The Dark Forest

Jed Rembold

March 18, 2026

Announcements

HW9 is due the Monday after break!
- You have everything you need after today
Quiz 2 on Exoplanets and Galaxies two weeks from today
- Review and study materials going out today
Will start a new unit the Monday we get back

Recap

For certain data, alternative models are necessary to capture relationships within the data
Decision Trees are one alternative method of creating a classifier model
- Comprised of a conditional tree of yes/no questions
- Each question attempts to minimize the resulting overall “impurity” of the classifications
- Utilizing a full decision tree will often overfit the data, and thus various parameters can be chosen to “prune” the tree
- Decision trees are unstable in that the resulting tree can heavily depend on the randomized initial training data

Discussing Today

Useful Tidbits
Combining Models
- When and why might an ensemble of models give better results?
- How can we easily generate new “models”?
Introducing and understanding random forest models

Tidbits

Selecting all but one

In both Python and R, we commonly need to select many feature columns, which can be cumbersome

Can select all “but one” fairly easily:

model.fit(
  train_df.drop('label', axis=1), 
  train_df.label
)
━━━━
Problem details =
Using the lecture slides on random forests, answer the following:
(a) On which day is HW9 due?
(b) What does each question in a decision tree attempt to minimize?
(c) Which column name is passed to train_df.drop in the code?

Source data =
━━━━
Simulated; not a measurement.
{"formula": "CsRbAg2HfSe4", "space_group": "P2", "property": "relaxed structure and formation energy", "method": {"name": "r²SCAN+rVV10", "program": "dft"}, "notes": ["A learned potential took the relaxation's first steps, and DFT finished it. No distortion of lower symmetry was looked for, except any that an order of spins or orbitals brings, so the crystal may be unstable against one.", "The values with spin–orbit coupling rest on a further run, with no atom moved. All the others leave it out.", "The hull is built from a list of measured and predicted phases of these elements, in the same method. Most of those were relaxed by a learned potential and then loosely by DFT, which in a few left the potential's cell as it was.", "In our tests the cohesive energies of 22 transition metals missed by 0.4 eV per atom on average, and a compound carries its elements' errors in proportion.", "A label such as Ag1 counts that element's sites, in the structure's order.", "Our list of phases has no other structure of this formula, so none was compared.", "r²SCAN+rVV10 puts Cu's and Ag's filled d levels too high, so such a compound's gap is typically 0.6 to 1.1 eV too narrow, and can close."], "values": {"formation_energy_eV_per_atom": -1.13, "energy_above_hull_meV_per_atom": 2, "cohesive_energy_eV_per_atom": 3.96, "band_gap_eV": 2.19, "gap_is_direct": false, "least_direct_gap_eV": 2.55, "density_g_per_cm3": 5.66, "volume_Å3_per_atom": 30.27, "magnetic_order": "none", "formation_energy_with_spin_orbit_eV_per_atom": -1.129, "band_gap_with_spin_orbit_eV": 2.18, "least_direct_gap_with_spin_orbit_eV": 2.54, "dimensions_of_bonding": 3, "is_polar": true, "nearest_neighbours_Å": {"Hf–Se": 2.53, "Ag–Se": 2.67, "Rb–Se": 3.55, "Cs–Se": 3.68}, "neighbours": {"Cs": "8 Se at 3.68 to 3.75 Å [CsSe₈ cube]", "Rb": "8 Se at 3.55 to 3.88 Å [RbSe₈ cube]", "Ag1 and Ag2": "4 Se at 2.67 to 2.68 Å and 2 Hf at 3.10 to 3.12 Å [AgSe₄ tetrahedron, angles 102 to 116°]", "Hf": "4 Se at 2.53 Å and 4 Ag (1 at 3.10, 1 at 3.11 and 2 at 3.12 Å) [HfSe₄ tetrahedron]", "Se1 and Se2": "1 Hf at 2.53 Å, 2 Ag at 2.67 to 2.68 Å, 2 Rb at 3.55 to 3.88 Å and 2 Cs at 3.68 to 3.75 Å"}, "lowest_mixture_of_other_formulas": [{"formula": "Cs2Ag2HfSe4", "space_group": "C222", "share_of_atoms": 0.5, "formation_energy_eV_per_atom": -1.153, "structure_is_from": "OQMD"}, {"formula": "Rb2Ag2HfSe4", "space_group": "C222", "share_of_atoms": 0.5, "formation_energy_eV_per_atom": -1.111, "structure_is_from": "OQMD"}], "energy_above_that_mixture_meV_per_atom": 2}, "structure": {"cell": {"a": 6.241, "b": 6.219, "c": 7.614, "beta": 112.81}, "sites": [["Cs", "1a", 0, 0, 0], ["Rb", "1c", 0.5, 0.4647, 0], ["Ag", "1b", 0, 0.7299, 0.5], ["Ag", "1d", 0.5, 0.2285, 0.5], ["Hf", "1d", 0.5, 0.7276, 0.5], ["Se", "2e", 0.1671, 0.4979, 0.286], ["Se", "2e", 0.3717, 0.9576, 0.715]], "relaxed_in": "r²SCAN+rVV10", "before_relaxation": {"source": "a calculated one from the Open Quantum Materials Database", "space_group": "P2", "cell": {"a": 6.328, "b": 6.306, "c": 7.758, "beta": 112.85}, "sites": [["Cs", "1a", 0, 0, 0], ["Rb", "1c", 0.5, 0.4748, 0], ["Ag", "1b", 0, 0.7349, 0.5], ["Ag", "1d", 0.5, 0.2337, 0.5], ["Hf", "1d", 0.5, 0.7317, 0.5], ["Se", "2e", 0.1692, 0.5044, 0.2878], ["Se", "2e", 0.3742, 0.9607, 0.7132]]}}, "notes_on_the_results": {"notes": ["Through its 4 Se, each Ag shares edges with 2 Hf, and corners with 4 Ag (Ag–Se–Ag 111°). Through its 4 Se, Hf shares edges with 4 Ag. That count leaves out Cs and Rb.", "The formation energy is relative to bcc Cs, bcc Rb, fcc Ag, hcp Hf and trigonal Se.", "No moments survive from a start with parallel spins.", "The band gap is indirect, from the zone-boundary point k = (0.5, 0.5, −0.5) to Γ. The least direct gap lies at Γ. Here k is in the reciprocal axes of the conventional cell."], "on_the_method": {"known_error": "On compounds with a large volume per atom in our tests, it missed measured formation enthalpies by 0.06 eV per atom and volumes by 1.7% on average. Its competing phases and elements may have used any of our builds. Put on one zero, their energies agreed within 0.13 meV per atom in nine of ten, but about one magnetic run in fifty ended in another state."}}, "run_times": {"relaxation_and_ground_state": ["The learned potential PET-MAD, first guess at the structure, which DFT may not use (9 atoms): 11 s on 4 vCPUs (Intel Xeon).", "r²SCAN+rVV10 single point, 3 runs (9 atoms): from 11 s (24 k-points) to 40 s (150 k-points) on 4 vCPUs (Intel Xeon), summing to 78 s.", "r²SCAN+rVV10 relaxation (9 atoms, 36 k-points, 5 steps): 8 s on 16 vCPUs (Intel Xeon).", "r²SCAN+rVV10 single point with band energies (9 atoms, 36 k-points, bands at 103 k-points): 15 s on 16 vCPUs (Intel Xeon).", "r²SCAN+rVV10 single point with band energies (9 atoms, 36 k-points, bands at 35 k-points): 32 s on 4 vCPUs (Intel Xeon).", "r²SCAN+rVV10+SOC single point with band energies (9 atoms, 24 k-points, bands at 12 k-points): 16 s on 16 vCPUs (Intel Xeon).", "Together these used 18 vCPU-minutes."]}}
━━━━
Exercise answer =
(a) The Monday after break.
(b) The resulting overall "impurity" of the classifications.
(c) 'label'